:: WORK TO COMPLETE ::
Start with the first line of the records below. Output each line exactly, ending with the one that contains "Se1 (P3): r²SCAN+D4".

[Saved entries]
* Ca5YWO7F5 (P1): DFT-HSE06 theoretical direct gap E$_{g}$^dir 5.11 eV, theoretical band gap including spin-orbit coupling 5.00 eV
* Al3 F18 Na1 Si2 (P-3m1): DFT-HSE06 theoretical direct gap E$_{g}$^dir 9.15 eV
* Al1 O6 Sb1 Se1 (P3): r²SCAN+D4 theoretical direct gap E$_{g}$^dir 2.66 eV
* Ge1 Si9 (R3m): HSE06+D3 theoretical direct gap E$_{g}$^dir 2.18 eV, theoretical band gap including spin-orbit coupling 0.99 eV, crystallographic density D$_{x}$ 2.73 g/cc, decomposition energy (negative if stable) 6 meV/atom
* Rh1 Sc1 Te1 (P6$_{3}$mc): DFT-HSE06 theoretical direct gap E$_{g}$^dir 0.54 eV, theoretical band gap including spin-orbit coupling 0.44 eV
* O21 Y10 (P-1): DFT-HSE06 theoretical direct gap E$_{g}$^dir 5.45 eV
* Ag1 Ca2 Ga1 Te4 (P2$_{1}$/m): DFT-HSE06 theoretical direct gap E$_{g}$^dir 1.68 eV, theoretical band gap including spin-orbit coupling 1.22 eV
* Hf1 Ni1 O12 W3 (R-3): DFT-HSE06 theoretical direct gap E$_{g}$^dir 5.27 eV, crystallographic density D$_{x}$ 5.11 g/cc, decomposition energy (negative if stable) -4 meV/atom
* B2 S1 Se1 (R3m): DFT-HSE06 theoretical direct gap E$_{g}$^dir 4.08 eV
* Ag1 F4 Y1 (P3): DFT-HSE06 theoretical direct gap E$_{g}$^dir 4.75 eV, theoretical band gap including spin-orbit coupling 4.56 eV
* Ba1 Bi1 K1 Pt1 (Ama2): HSEsol theoretical direct gap E$_{g}$^dir 0.88 eV, theoretical band gap including spin-orbit coupling 0.64 eV, crystallographic density D$_{x}$ 7.24 g/cc, decomposition energy (negative if stable) 119 meV/atom
* N4 O1 Si1 Th1 Y2 (I4/mcm): HSEsol theoretical direct gap E$_{g}$^dir 3.07 eV, theoretical band gap including spin-orbit coupling 3.07 eV, crystallographic density D$_{x}$ 7.82 g/cc, decomposition energy (negative if stable) -24 meV/atom
* Sr4Ga6O12(O2) (R3): DFT-HSE06 theoretical direct gap E$_{g}$^dir 4.08 eV, theoretical band gap including spin-orbit coupling 4.06 eV, crystallographic density D$_{x}$ 4.07 g/cc, decomposition energy (negative if stable) 31 meV/atom
* YLF (LiYF$_{4}$): DFT-HSE06 theoretical direct gap E$_{g}$^dir 10.34 eV; vs lab value: band gap = 10.3 eV (scheelite, single crystal)
* Ga3 O6 Sc1 (P2$_{1}$/m): DFT-HSE06 theoretical direct gap E$_{g}$^dir 4.66 eV, theoretical band gap including spin-orbit coupling 4.66 eV, crystallographic density D$_{x}$ 5.21 g/cc, decomposition energy (negative if stable) 6 meV/atom
* Li4 O4 Si1 (Cmcm): DFT-HSE06 theoretical direct gap E$_{g}$^dir 7.35 eV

Calculated properties

When huanzalaite (MgO$_{4}$W) (uniaxially strained by -0.5% along [010]) is calculated with hybrid DFT (HSE06), the largest W–ligand distance in the first coordination shell is 2.122 Å and the strain averaged over the two transverse directions is 0.144 %.
We ran DFT (PBEsol) on M-Nb$_{2}$O$_{5}$ (uniaxially strained by +2% along [110]) and found that its mean atomic volume is 14.3 A^3/atom. Measurements on unstrained Nb2O5 (I4/mmm) find a volume of 14.29 Å³/atom (diffraction).
We ran rMS-RPBEl on Ga (Pm-3n) (remark: doubtful: differences from other cells or methods may come from unequal k-meshes, smearings or other settings) and found that its density of states within about 0.2 eV of the Fermi energy is 0.370 states/eV per atom.
We ran hybrid DFT (HSE06) on triclinic Ag$_{2}$AlInSSe$_{3}$ (P1) and found that its heat of formation is -0.68 eV per atom.
We ran PET-OMat-S (machine-learned potential) on orthorhombic niobium phosphide (Nb$_{5}$P) (Cmmm) and found that its mean atomic volume is 17.2 A^3/atom.
When tetragonal PSiTi (P4/nmm) (uniaxially strained by +1% along [110]) is calculated with DFT (PBEsol), the mean atomic volume is 14.5 A^3/atom.
We ran DSH on InGaZnO4 (R3m) (-3% biaxial strain in the (11-20) plane) and found that its calculated smallest direct gap is 4.266 eV. In the lab, unstrained InGaZnO4 (R-3m) shows a band gap of 3.5 eV (single crystal).
We ran DFT (PBEsol) on trigonal titanium cobalt arsenide (TiCo$_{2}$As$_{2}$) (P$\bar{3}$m1) (uniaxially strained by +1.5% along [1$\bar{1}$00]) and found that its mean atomic volume is 14.3 A^3/atom.
We ran GAM on triclinic C$_{8}$H$_{7}$BrO$_{2}$ (P$\bar{1}$) (external pressure of 4 GPa) (remark: doubtful) and found that its hole effective mass m$_{h}$* harmonically averaged over directions is 2.271 m₀.
When trigonal neodymium aluminum silicide (NdAlSi$_{2}$) (P$\bar{3}$m1) is calculated with DFT (r2SCAN), the net spin moment is 0.83 μB per atom.
When triclinic vanadium silver oxide (V$_{2}$AgO$_{6}$) (P$\bar{1}$) (external pressure of 8 GPa) is calculated with DFT (r2SCAN), the maximum atom-resolved spin moment is 0.080 μ_B.
We ran hybrid DFT (HSE06) on Pb2TiO4 (I4/mmm) (at 12 GPa) and found that its calculated smallest direct gap is 2.603 eV.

DFT results

## BaTmFe₄O₇ in P2₁
r²SCAN+U shifted to the HSE06 gap results
refractive index at 589 nm at 42° to the c axis: 2.16
principal refractive index at 589 nm (43° from a): 2.27
nb(589 nm): 2.31

## NaNpBr₄ in Imma
r²SCAN+rVV10 shifted to the HSE06 gap results
real part of the refractive index for E ∥ a at 589 nm: 1.77
nb(589 nm): 1.90
real part of the refractive index for E ∥ c at 589 nm: 1.84

## BiAs3Se6 in P21/m
r²SCAN+rVV10 shifted to the HSE06 gap results
real part of the refractive index for E ∥ c at 589 nm: 4.14
index of refraction for 589 nm light polarized perpendicular to the bc-plane: 5.27
nb(589 nm): 5.64

## Bi₂ZnMnO₆ in R3
r²SCAN+U shifted to the HSE06 gap results
no(589 nm): 2.76
real part of the refractive index for E ∥ c at 589 nm: 2.68

## Sr2ZrTiO6 in P4mm
r²SCAN shifted to the HSE06 gap results
no(589 nm): 2.12
real part of the refractive index for E ∥ c at 589 nm: 2.11

## Li₂BaHfCl₈ in C2/m
r²SCAN+rVV10 shifted to the HSE06 gap results
nb(589 nm): 1.76
n(589 nm) nearly ⊥ ab: 1.78
principal refractive index at 589 nm (5° from a): 1.81

## C₁₂H₂₁CuN₂Si in P1̄
r²SCAN+rVV10 shifted to the HSE06 gap results
principal refractive index at 589 nm (44° from a): 1.64
index of refraction at 19° to the b-axis for a wavelength of 589 nm: 1.78
refractive index at 589 nm at 37° to the c axis: 1.88

## TlCeNiF₆ in P3̄1c
r²SCAN+U shifted to the HSE06 gap results
no(589 nm): 1.55
real part of the refractive index for E ∥ c at 589 nm: 1.53

## Na2BaTi2Si4O14 in Ima2
r²SCAN shifted to the HSE06 gap results
real part of the refractive index for E ∥ a at 589 nm: 1.72
nb(589 nm): 1.72
real part of the refractive index for E ∥ c at 589 nm: 1.82
measured: refractive index = 1.727 (batisite, at 589 nm, least principal value), refractive index = 1.789 (batisite, at 589 nm, greatest principal value)

## Pm2GaSbO7 in Imma
r²SCAN shifted to the HSE06 gap results
real part of the refractive index for E ∥ a at 589 nm: 2.03
nb(589 nm): 2.01
real part of the refractive index for E ∥ c at 589 nm: 2.02

## C16H15AgClN3 in P-1
r²SCAN+rVV10 shifted to the HSE06 gap results
index of refraction at 40° to the b-axis for a wavelength of 589 nm: 1.67
principal refractive index at 589 nm (35° from a): 1.88
refractive index at 589 nm at 46° to the c axis: 2.11

## ordered W₀.₅Mo₀.₅Se₂ in P6̄m2
r²SCAN shifted to the HSE06 gap with spin–orbit coupling results
no(589 nm): 4.69
real part of the refractive index for E ∥ c at 589 nm: 3.34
Calculated properties

compound, space group, case, functional, B0 [GPa], expt.
cubic ordered YAs0.75P0.25, #221, -, LDA, 90, -
Heusler NbNi2Ga, Fm-3m, -, PBEsol, 205, -
Be2SeS, P-4m2, -, PET-OMAD-S (machine-learned potential), 84, -
zincblende boron arsenide, -, -, LDA, 147, "bulk modulus = 142 GPa (cubic, single crystal)"
cubic magnesium silicide, -, -1.5% uniaxial strain along [001], PBEsol, 59, unstrained Mg2Si (Fm-3m): bulk modulus = 57 GPa
aluminum arsenide, -, +1.5% uniaxial strain along [111], PBEsol, 70, "unstrained AlAs (zincblende, F-43m): bulk modulus = 77 GPa"
rocksalt sodium fluoride, -, -, PBE, 45, "bulk modulus = 48.53 GPa (NaCl structure, 298 K, from single-crystal elastic constants)"
tetragonal LuBi2O4Cl, #123, -, PET-OMAD-S (machine-learned potential), 72, -
trigonal AgCuAl3, #156, -, SevenNet-l3i5 (machine-learned potential), 85, -
rhombohedral sodium indate, #166, +1.2% biaxial strain in the (0001) plane, PBEsol, 92, -
cubic indium(III) nitride, #216, -, PET-OMAD-S (machine-learned potential), 131, "InN (wurtzite, P63mc): bulk modulus = 144 GPa (X-ray diffraction)"
cubic potassium fluoride, #225, -, PBE, 30, bulk modulus = 34.2 GPa (4.2 K)
tetragonal NiCu2Hg, #123, -, PBEsol, 157, -
trigonal ordered In0.5Al0.5N, #156, -, PBEsol, 162, -
hexagonal diamond tin, #194, -, PET-OMAD-S (machine-learned potential), 41, Sn (I41/amd): bulk modulus = 52.9 GPa
tetragonal CuRh, #123, -, PET-OMAD-S (machine-learned potential), 219, -
B2 ScAg, -, -, PBE, 81, -
trigonal GaBPSb, #156, -, PBEsol, 91, -
tetragonal ordered Cd0.5Hg0.5S, #115, -, PET-OMAD-S (machine-learned potential), 59, -
trigonal In2AlN3, #156, -, PBEsol, 152, -
rocksalt potassium hydride, -, -, PBEsol, 15, "bulk modulus = 15.6 GPa (powder, high-pressure X-ray diffraction)"
cubic titania, #225, -, PBEsol, 271, "TiO2 (rutile, P42/mnm): bulk modulus = 222 GPa (isothermal, K' fixed at 4, high-pressure compression)"
hexagonal ordered WGe0.5Si0.5, #187, -, r2SCAN, 221, -
WGeV, I4mm, -, r2SCAN, 221, -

DFT results

[HSE06-D3//r2SCAN+rVV10] N2O on Si(100)-(2×1) with each dimer atom capped by a single H, coverage 0.85 per nm², reacted: split into N2 (unbound) and O (on Si), 1 N-O bond opened (remark: not checked against measurements; other products may be lower): reactive chemisorption energy, gas-phase reference (negative = exothermic) = -4.53 eV
[rev-vdW-DF2//r2SCAN+rVV10] butanal adsorbed on dried amorphous SiO2, with strained, exposed Si and 1.4 free OH per nm², coverage 0.69 per nm², reacted: its O on 1 Si, 1 of its C on 1 O, inserted into a surface bond, and in the surface 1 Si-O bond opened (remark: the same calculation in r2SCAN+rVV10 missed its lab check; one small patch, and a learned potential made the glass; the surface is metastable, as it has a lower form; other products may be lower): reactive chemisorption energy, gas-phase reference (negative = exothermic) = -2.20 eV
[ωB97M-V//r2SCAN+rVV10] acetylacetone (enol) adsorbed on hydroxylated monoclinic HfO2(-111), with 2.3 terminal OH and 2.3 bridging OH per nm², coverage 0.76 per nm², reacted: split into C5H7O2 (on Hf) and H (on O), 1 O-H bond opened (remark: not checked against measurements; other products may be lower): reactive chemisorption energy, gas-phase reference (negative = exothermic) = -2.15 eV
30. lithium copper oxide (LiCuO2) [C2/m], temperature: 300: Boltzmann equation in PET-MAD, on a structure that the potential relaxed and DFT didn't share of the lattice thermal conductivity that is tunnelling between modes at 300 K by the Boltzmann equation in a learned potential 2.51 %, share of the heat-carrying phonons' scattering that is by four-phonon collisions at 300 K by the Boltzmann equation in a learned potential 15.3 %, free path beyond which half of the heat is carried at 300 K by the Boltzmann equation in a learned potential 12.6 nm, lattice thermal conductivity along a at 300 K by the Boltzmann equation in a learned potential 4.42 W/(m K), lattice thermal conductivity along b at 300 K by the Boltzmann equation in a learned potential 29.84 W/(m K), lattice thermal conductivity along c at 300 K by the Boltzmann equation in a learned potential 5.11 W/(m K)
31. WB6C6N6 [R-3], temperature: 300: Boltzmann equation in PET-MAD, on a structure that the potential relaxed and DFT didn't share of the lattice thermal conductivity that is tunnelling between modes at 300 K by the Boltzmann equation in a learned potential 1.02 %, share of the heat-carrying phonons' scattering that is by four-phonon collisions at 300 K by the Boltzmann equation in a learned potential 1.9 %, free path beyond which half of the heat is carried at 300 K by the Boltzmann equation in a learned potential 76.8 nm, lattice thermal conductivity along a at 300 K by the Boltzmann equation in a learned potential 101.07 W/(m K), lattice thermal conductivity along b at 300 K by the Boltzmann equation in a learned potential 101.07 W/(m K), lattice thermal conductivity along c at 300 K by the Boltzmann equation in a learned potential 19.41 W/(m K)
32. magnesium zirconium oxide (Mg4Zr13O30) [P-1], temperature: 300: Boltzmann equation in PET-MAD, on a structure that the potential relaxed and DFT didn't share of the lattice thermal conductivity that is tunnelling between modes at 300 K by the Boltzmann equation in a learned potential 59.51 %, share of the heat-carrying phonons' scattering that is by four-phonon collisions at 300 K by the Boltzmann equation in a learned potential 7.2 %, free path beyond which half of the heat is carried at 300 K by the Boltzmann equation in a learned potential 3.6 nm, lattice thermal conductivity along a at 300 K by the Boltzmann equation in a learned potential 1.75 W/(m K), lattice thermal conductivity along b at 300 K by the Boltzmann equation in a learned potential 1.79 W/(m K), lattice thermal conductivity along c at 300 K by the Boltzmann equation in a learned potential 1.63 W/(m K)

:: EXERCISE SOLUTION ::
* Ca5YWO7F5 (P1): DFT-HSE06 theoretical direct gap E$_{g}$^dir 5.11 eV, theoretical band gap including spin-orbit coupling 5.00 eV
* Al3 F18 Na1 Si2 (P-3m1): DFT-HSE06 theoretical direct gap E$_{g}$^dir 9.15 eV
* Al1 O6 Sb1 Se1 (P3): r²SCAN+D4 theoretical direct gap E$_{g}$^dir 2.66 eV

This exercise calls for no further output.